Sean Garland, president of the Workers’ Party and alleged leader of the Official IRA, was arrested on Friday evening as he was preparing to deliver the keynote speech at his party’s annual conference in Belfast. The US Government is seeking his extradition, arguing that he and others have “engaged in buying, transporting and either passing as genuine or reselling large quantities of high-quality counterfeit $100 notes”.
It further alleges that Mr Garland “arranged with North Korean agencies for the purchase of quantities of notes and enlisted other people to disseminate” the money in the UK.
The 71-year-old IRA veteran was arrested by Police Service of Northern Ireland officers and appeared in Belfast Magistrate’s Court the next morning.
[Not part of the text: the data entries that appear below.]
Q: What does ωB97M(2)//PBE0-D3(BJ) give for the gas-phase reaction CoCl2(NH3) → CoCl2 + NH3 (remark: this method missed its lab check)?
A: The bond dissociation enthalpy at 298 K is 102.8 kJ/mol.

Task: estimate the rev-vdW-DF2 result for the COOH/Ru(0001) adsorption system.
Answer: shortest bond from adsorbate O to surface Ru 2.14 Å, shortest bond from adsorbate C to surface Ru 2.04 Å, longest O-C bond length within the adsorbate 1.34 Å and O-H bond length within the adsorbate 0.98 Å

Q: What does r2SCAN + T-matrix and Boltzmann transport give for a vacant O lattice site in rhombohedral Ga1 In1 O4 Zn1 (space group R3m, no. 160) (ordered model, (1 Zn + 3 In)-coordinated O site, neutral, 1e20 defects/cm³, averaged over directions) (remark: this method missed its lab check; the real, disordered material conducts heat much less well; a lower structure may have been missed; this charge state may not be the stable one)?
A: The lattice thermal conductivity at 300 K (free paths limited by boundaries to 20 nm) is 5.00 W/(m K), the lattice thermal conductivity at 300 K (free paths limited by boundaries to 100 nm) is 7.82 W/(m K) and the lattice thermal conductivity at 300 K (free paths limited by boundaries to 1000 nm) is 11.8 W/(m K).

Q: What does HSE06 give for tetragonal (P42/nmc) Hf0.5Zr0.5O2 with V on 6.25% of the cation sites and N on 3.12% of the anion sites (stress-free, one quasi-random Hf15Zr15V2O62N2 cell) (remark: not checked against measurements; the tetragonal cell is distorted, and is tetragonal only on average; the cell is held, and may deform if free)?
A: The mean optical permittivity is 4.73.

Q: What does BEEF-vdW on rev-vdW-DF2 geometries give for an ordered monolayer of the thiol C2H6S (R-SH → RS* + ½ H2, R = ethyl) on pristine Ni(111) (4.81 molecules per nm², 1 per cell) (remark: not checked against measurements; uncertain by about 0.2 μB)?
A: The change in the ferromagnetic slab's spin moment on coating is -0.4 μB per molecule.

Task: estimate the PBEsol result for Al on the Si site in 4H-SiC (4H polytype, hexagonal (h) Si site, charge -1).
Answer: on-site force constant of Al (softest direction) 18.9 eV/Å², on-site force constant of Al (intermediate direction) 19.6 eV/Å² and on-site force constant of Al (stiffest direction) 19.6 eV/Å²

Q: What does r2SCAN+rVV10//rev-vdW-DF2 give for cubic Al1 Pd1(201) (space group P2_13, no. 198) (outer planes as cut: Pd/Pd/Al/Al at depths of 0.0/0.2/0.4/0.7 Å) (remark: not checked against measurements)?
A: The work function is 4.16 eV.

Task: estimate the r2SCAN with HSE06 band edges result for B on Zr's site in HfZrO4 (space group Cmmm) (with chemical potentials relative to the elements of 0 eV for B and 0 eV for Zr) (remark: not checked against measurements).
Answer: formation energy with Fermi level at valence band top (charge +3) 4.94 eV, formation energy with Fermi level at valence band top (charge +2) 6.25 eV, formation energy with Fermi level at valence band top (charge -1) 8.64 eV and formation energy with Fermi level in mid gap 5.99 eV

Q: What does ωB97M-V/SMD//B3LYP-D4 give for Ga–P bond cleavage in Ga(OH)2(H2O)-PH2 (a cluster model of GaP) by HF in aqueous solution (no further explicit waters, etchant at 1 mol/L, a path on which the metal first binds the new group) (remark: this method missed its lab check; includes the metal's uptake of water; the metal may hold too few waters)?
A: The Gibbs energy of the product complex relative to the separated reactants (25 °C) is -37.8 kJ/mol.

Task: estimate the r2SCAN on HSE06 geometries result for a vacancy on the N sublattice in Al1 N1 (charge +2, spin 1/2, about C3v symmetry, nucleus: Al with 4 N at 1.88 to 1.89 Å, 3.14 Å from the atom with the most spin).
Answer: quadrupole coupling eQVzz/h of ²⁷Al -0.64 MHz and net spin on the atom (in its Voronoi cell) 0.003 electrons

Task: estimate the rev-vdW-DF2 result for interstitial H in the subsurface of Si-terminated TaSi2(10-12) (1.0 H atoms/nm², most stable site 2.15 to 4.3 Å deep).
Answer: vibrational frequency of H in the fixed host (lowest of three modes) 547 cm⁻¹, vibrational frequency of H in the fixed host (middle of three modes) 1045 cm⁻¹ and vibrational frequency of H in the fixed host (highest of three modes) 1413 cm⁻¹

Q: What does r2SCAN+rVV10 give for a shorted capacitor of polar (Pca21) HfO2 (001) between Mo-ended MoN(0001) electrodes (8 cation planes thick, NiAs-type MoN strained to fit the film, abrupt single-domain model, polarization counted from cubic fluorite, planes counted from the interface that the polarization points away from) (remark: not checked against measurements; the electrode is strained by up to 5.7%)?
A: The out-of-plane polar cation-anion offset in cation plane 2 is 0.29 Å, the out-of-plane polar cation-anion offset in cation plane 3 is 0.31 Å, the out-of-plane polar cation-anion offset in cation plane 4 is 0.31 Å, the out-of-plane polar cation-anion offset in cation plane 5 is 0.31 Å, the out-of-plane polar cation-anion offset in cation plane 6 is 0.32 Å and the out-of-plane polar cation-anion offset in cation plane 7 is 0.32 Å.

The so-called “superdollars” have been tracked for decades by FBI officers. Defectors from North Korea involved in their production have revealed that the secretive communist state intended to flood the world with the near-perfect notes in an attempt to destroy the US economy, a project which shared equal importance with the nuclear missiles programme.
Mr Garland, who lives in Navan, Co Meath, in the Irish Republic, was the subject of a briefing to the US’s top intelligence chiefs in the late 1990s, according to a BBC Panorama documentary of last year.
One US investigator conservatively estimates the number of “superdollars in circulation in the US alone at $30 million”.
Mr Garland was released on bail of three sureties of £10,000 each and on condition that he remained at an address in Co Down, Northern Ireland.
A solicitor for Garland told Judge Tom Burgess that his client “strenuously protests his innocence”, but the Crown lawyer argued that if released there was a “substantial risk” that Garland would not come back to face his extradition.
He told the court: “We say in simple terms that the defendant would have a strong incentive to flee back to the Republic of Ireland.”
The warrant for his arrest was issued on May 19, posing questions as to why the US authorities did not simply seek him through the Republic’s courts. It is estimated that around 20 extradition warrants for Irish citizens have been turned down by Irish courts in the past five years.
The US authorities now have more than 60 days in which to seek his extradition.
Mr Garland has previously described the accusations as “gross slanders and lies”, but the allegations first surfaced in a book by Bill Gertz, national security correspondent for the the Washington Times.
In 2002 a former KGB agent and two British criminals were jailed by a Birmingham court for their part in distributing the superdollars. Mr Garland was described in court as “the top jolly” of the Official IRA, the group from which the Provisional IRA split in 1969, and accused of acting as the middleman for the notes.
Mr Garland is a major IRA figure of the past century. He joined the British Army in the 1950s in order to steal weapons and later took part on a botched attack on Brookeborough barracks in Co Fermanagh, in which Sean South and Fergal O’Hanlon were shot dead.
Under fire Mr Garland carried the dying South on his shoulder back across the border, earning a place in a famous Republican ballad commemorating the deed.